Value-based Design for Six Sigma

Dhe global networking of markets offers customers the opportunity to choose between comparable product variants. Many manufacturers from high-wage countries choose the strategy of maintaining their competitiveness on the market through high process efficiency and classic quality parameters (e.g. freedom from defects/lifetime). However, differentiation via this "design-to-cost" approach is becoming increasingly difficult as a result of the rapid increase in process efficiency and technical product quality in low-wage countries.

Examples of successful companies in different industries prove that focusing on the quality perceived by the customer and its consistent implementation in successful products even leads to greater competitive advantages. Compared to "design-to-cost", such "engineer-to-value" does not aim at pure cost reduction, but rather chooses a cost-conscious and value-oriented differentiation strategy via the targeted increase of value-driving product features.

Fields of competence of the Engineer-to-Value

Numerous competencies are necessary for the implementation of Engineer-toValue in product development, which are systematically supported by the targeted use of appropriate tools and methods. An essential competence is first of all the objective recording and transformation of functional, but also emotional-subjective customer requirements. Furthermore, an integrated product management is required in order to provide requirements and specifications without loss of information within the development process and across processes.

Only in the rarest of cases is the customer prepared to assign the corresponding value to all the requirements he formulates. Engineer-to-value therefore requires companies to be able to adapt the product specification in a value-oriented manner, i.e. to engage in product value management.

In order to keep development and production costs as low as possible, competencies in the field of efficient engineering are necessary. These include both effective methods for process optimization at the end of development and the mastery of modern prototyping technologies.

Work item
In the text on value-based Design for Six Sigma, what strategy does "engineer-to-value" choose instead of aiming at pure cost reduction?

Extracted material
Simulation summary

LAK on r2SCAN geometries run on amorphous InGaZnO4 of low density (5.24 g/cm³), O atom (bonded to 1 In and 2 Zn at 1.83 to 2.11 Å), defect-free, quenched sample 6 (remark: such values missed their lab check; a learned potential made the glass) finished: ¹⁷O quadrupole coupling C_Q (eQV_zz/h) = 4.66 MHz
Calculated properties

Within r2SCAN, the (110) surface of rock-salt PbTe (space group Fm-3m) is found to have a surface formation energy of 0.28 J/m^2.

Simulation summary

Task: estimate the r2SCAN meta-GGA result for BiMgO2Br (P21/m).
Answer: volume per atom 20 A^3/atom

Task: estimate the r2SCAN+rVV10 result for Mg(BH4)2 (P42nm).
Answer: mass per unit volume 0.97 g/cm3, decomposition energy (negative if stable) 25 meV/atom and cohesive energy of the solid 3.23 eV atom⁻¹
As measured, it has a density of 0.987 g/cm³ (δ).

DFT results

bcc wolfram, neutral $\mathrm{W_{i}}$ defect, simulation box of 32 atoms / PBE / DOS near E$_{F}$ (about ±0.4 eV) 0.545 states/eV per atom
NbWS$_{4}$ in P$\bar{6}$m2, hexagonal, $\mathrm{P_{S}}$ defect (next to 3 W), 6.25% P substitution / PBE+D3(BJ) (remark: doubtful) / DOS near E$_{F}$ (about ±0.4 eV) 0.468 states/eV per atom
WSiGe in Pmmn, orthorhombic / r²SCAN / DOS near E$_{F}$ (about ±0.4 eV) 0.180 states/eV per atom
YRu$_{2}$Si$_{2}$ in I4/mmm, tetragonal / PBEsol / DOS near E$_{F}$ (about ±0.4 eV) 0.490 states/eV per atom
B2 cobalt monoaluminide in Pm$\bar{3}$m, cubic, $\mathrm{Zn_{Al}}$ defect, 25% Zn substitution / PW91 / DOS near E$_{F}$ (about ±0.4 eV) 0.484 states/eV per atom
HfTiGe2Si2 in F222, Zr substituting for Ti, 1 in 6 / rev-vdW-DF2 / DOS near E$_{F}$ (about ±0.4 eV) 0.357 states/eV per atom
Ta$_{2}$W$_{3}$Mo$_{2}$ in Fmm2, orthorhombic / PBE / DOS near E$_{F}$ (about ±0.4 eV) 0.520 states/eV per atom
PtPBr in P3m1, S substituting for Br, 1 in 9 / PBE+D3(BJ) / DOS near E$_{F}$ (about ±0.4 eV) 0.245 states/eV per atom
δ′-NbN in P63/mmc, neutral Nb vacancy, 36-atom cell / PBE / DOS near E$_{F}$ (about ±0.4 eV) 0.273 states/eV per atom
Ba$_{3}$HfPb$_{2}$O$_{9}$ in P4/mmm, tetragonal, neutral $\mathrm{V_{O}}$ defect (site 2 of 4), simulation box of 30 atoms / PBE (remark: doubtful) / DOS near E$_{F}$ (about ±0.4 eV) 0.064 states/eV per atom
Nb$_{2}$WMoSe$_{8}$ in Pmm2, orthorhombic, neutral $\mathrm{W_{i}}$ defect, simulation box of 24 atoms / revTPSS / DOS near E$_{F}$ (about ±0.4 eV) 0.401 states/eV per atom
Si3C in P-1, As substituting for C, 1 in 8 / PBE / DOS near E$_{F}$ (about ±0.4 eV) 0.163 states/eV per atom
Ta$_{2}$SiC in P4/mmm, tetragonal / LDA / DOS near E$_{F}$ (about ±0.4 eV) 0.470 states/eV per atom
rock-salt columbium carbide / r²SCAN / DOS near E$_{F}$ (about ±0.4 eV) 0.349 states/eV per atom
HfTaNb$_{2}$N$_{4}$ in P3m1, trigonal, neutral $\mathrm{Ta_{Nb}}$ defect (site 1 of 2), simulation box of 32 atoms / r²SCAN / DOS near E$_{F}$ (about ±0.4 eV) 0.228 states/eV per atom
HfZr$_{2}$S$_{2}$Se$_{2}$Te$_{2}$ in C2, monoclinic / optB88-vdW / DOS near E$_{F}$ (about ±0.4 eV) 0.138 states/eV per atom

Task answer
It chooses a cost-conscious and value-oriented differentiation strategy by deliberately increasing value-driving product features.